Of course, sometimes there are irreconcilable differences, and in some cases separation or divorce is the best for all concerned. But, many marriages could be saved, with work — work on examining one’s motives, on honest communication, on compromise, on understanding, and on forgiveness – especially forgiveness. And, ideally, it takes selflessness.
It takes being bravely honest in expressing how what your partner has said (or done or not done) has made you feel – but not in an accusatory way. We should merely explain why we feel the way we do, without trying to lay blame on the other, and without trying to make the other feel guilty.

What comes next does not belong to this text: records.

{"formula": "SbWAs₃", "sg": "R3̄c, rhombohedral", "xc": "PET-MAD-S 1.6 (machine-learned potential)", "remark": "without LO-TO splitting", "highest zone-center phonon [cm-1]": 274}
{"formula": "GaB2N2P", "sg": "P3m1", "xc": "DFT-LDA", "remark": "without LO-TO splitting", "highest zone-center phonon [cm-1]": 1111}
{"formula": "In₃Ga₂P₃As₂", "sg": "R3m, rhombohedral", "case": "2 GPa", "xc": "SevenNet-0 (machine-learned potential)", "remark": "without LO-TO splitting", "highest zone-center phonon [cm-1]": 333}
{"formula": "Cu₂MnGaTe₄", "sg": "I4̄, tetragonal", "xc": "PET-OMat-S (machine-learned potential)", "remark": "without LO-TO splitting", "highest zone-center phonon [cm-1]": 202}
{"formula": "TiHfCN", "sg": "P4/mmm", "case": "+1% biaxial strain in the (001) plane", "xc": "GGA-PBEsol", "remark": "without LO-TO splitting", "highest zone-center phonon [cm-1]": 651}
{"formula": "Pd₃NiGe₂Si₂", "sg": "Pm, monoclinic", "xc": "PET-OMat-S (machine-learned potential)", "remark": "without LO-TO splitting", "highest zone-center phonon [cm-1]": 369}
{"formula": "cubic CsHgCl₃", "case": "under uniaxial strain of +1.5% in the [110] direction", "xc": "MACE-MPA-0 (machine-learned potential)", "remark": "without LO-TO splitting", "highest zone-center phonon [cm-1]": 192}
{"formula": "AlCu", "sg": "P6̄m2, hexagonal", "case": "+2.4% biaxial strain parallel to (0001), zero out-of-plane strain", "xc": "DFT-LDA", "remark": "without LO-TO splitting", "highest zone-center phonon [cm-1]": 299}
{"formula": "Cd₈Se₇Te", "sg": "C2/m, monoclinic", "xc": "PET-OMAD-S (machine-learned potential)", "remark": "without LO-TO splitting", "highest zone-center phonon [cm-1]": 158}
{"formula": "In₂NAs", "sg": "Pmn2₁, orthorhombic", "case": "(001)-plane biaxial strain: +1.2%", "xc": "GGA-PBE", "remark": "without LO-TO splitting", "highest zone-center phonon [cm-1]": 456}
{"formula": "CuFeTa₂O₇", "sg": "C2, monoclinic", "xc": "MACE-MPA-0 (machine-learned potential)", "remark": "without LO-TO splitting", "highest zone-center phonon [cm-1]": 812}
{"formula": "alpha-SnO", "sg": "P4/nmm", "case": "-1.6% biaxial strain in the (100) plane", "xc": "DFT-LDA", "remark": "without LO-TO splitting", "highest zone-center phonon [cm-1]": 475}
{"formula": "B1 rubidium fluoride", "measured": "highest zone-centre phonon = 156 cm⁻¹ (far-infrared reflection)", "xc": "DFT-LDA", "remark": "without LO-TO splitting", "highest zone-center phonon [cm-1]": 173}
{"formula": "CoPdNi₂Si₂Ge₂", "sg": "Pm, monoclinic", "xc": "PET-OMat-S (machine-learned potential)", "remark": "without LO-TO splitting", "highest zone-center phonon [cm-1]": 369}
{"formula": "Al₃NP₂", "sg": "P3m1, trigonal", "xc": "r²SCAN", "remark": "without LO-TO splitting", "highest zone-center phonon [cm-1]": 692}
{"formula": "GaAlPSb", "sg": "P3m1, trigonal", "case": "[11̄00], [0001] shear strain component = +2.25%", "xc": "MACE-MPA-0 (machine-learned potential)", "remark": "without LO-TO splitting", "highest zone-center phonon [cm-1]": 407}
{"formula": "HgBe₂STe₂", "sg": "P3m1, trigonal", "xc": "GGA-PBE", "remark": "without LO-TO splitting", "highest zone-center phonon [cm-1]": 571}
{"formula": "CaF2-type nickel disilicide", "xc": "PET-OMAD-S (machine-learned potential)", "remark": "without LO-TO splitting", "highest zone-center phonon [cm-1]": 315}
{"formula": "Pb₃C₂Ge", "sg": "Cmc2₁, orthorhombic", "xc": "PET-OMAD-S (machine-learned potential)", "remark": "without LO-TO splitting", "highest zone-center phonon [cm-1]": 518}
{"formula": "Na₂PbClF₆", "sg": "Fm3̄m, cubic", "xc": "GGA-PBEsol", "remark": "without LO-TO splitting", "highest zone-center phonon [cm-1]": 451}
{"formula": "Pd4GeSi", "sg": "P-6", "xc": "MACE-MPA-0 (machine-learned potential)", "remark": "without LO-TO splitting", "highest zone-center phonon [cm-1]": 384}
{"formula": "PdCuSn₈", "sg": "C222, orthorhombic", "xc": "revPBE", "remark": "without LO-TO splitting", "highest zone-center phonon [cm-1]": 156}
{"formula": "MnFe₃", "sg": "R3̄m, rhombohedral", "xc": "MEAM (force field)", "remark": "without LO-TO splitting", "highest zone-center phonon [cm-1]": 277}
{"formula": "rhombohedral cesium germanium iodide", "case": "(112̄0)-plane biaxial strain: +1%", "xc": "r²SCAN", "remark": "without LO-TO splitting", "highest zone-center phonon [cm-1]": 161}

That, however, is not easy, and it is not our tendency. Our tendency is to not want to voice our feelings, because we want to be polite, accepting and forgiving. But often when we keep our feelings inside we let resentments build up, and when we do that we sometimes finally voice them when we get annoyed, or when we get angry. We blow off steam. And even though our judgment and criticism is sometimes what someone needs to hear, they can’t accept it because of the way it was delivered. They feel attacked and react defensively, and perhaps defiantly and in denial, and they may even retaliate. That’s why it’s not good to be confrontational and speak in anger or with negative emotions. That’s why it’s best to speak out either before we reach a point of exasperation or anger, or after we have let it pass, and bravely and honestly express how we feel without being accusatory.
On the other hand, it is sometimes better to just hold your tongue, especially if and when you are annoyed that your partner has not lived up to your expectations, and especially when there has been no agreement or understanding of what is expected. In such instances, we should think twice, and realize it would not be fair to say anything.
This is what I think after 30 years of marriage. But, it is my third marriage. The first lasted for seven years, and the second lasted for less than a year (when I was in my mid-thirties and found a beautiful, soulful younger woman who was infatuated with me). Now, much older and perhaps wiser, I feel I can speak with some experience.
I frankly believe that a good marriage is one where each partner is content the majority of time and is happy some of the time, but is also annoyed at their partner some of the time. How could it be otherwise? We are not perfect, and sometimes we are thoughtless and inconsiderate. Sometimes we are prone to be self-centered, self-absorbed, and even selfish. That, after all, is our default position, which we indulged in as little children before we reached the age of reason.
I think the key is looking on the bright side, reminding yourself of the good things, and not dwelling on the bad things to the point that they fester and become worse than they really are.
As the Beatles sang, all you need is love, and as Sting sang, if you love someone, set them free. That’s pretty good advice. There are many songs about love, because it’s the most powerful feeling and emotion. Life would be worthless without it. The song of the heart is one of God’s greatest gifts, and the world would be a far better place if more songs were really heard and felt, and not merely sung to the air without being really heard.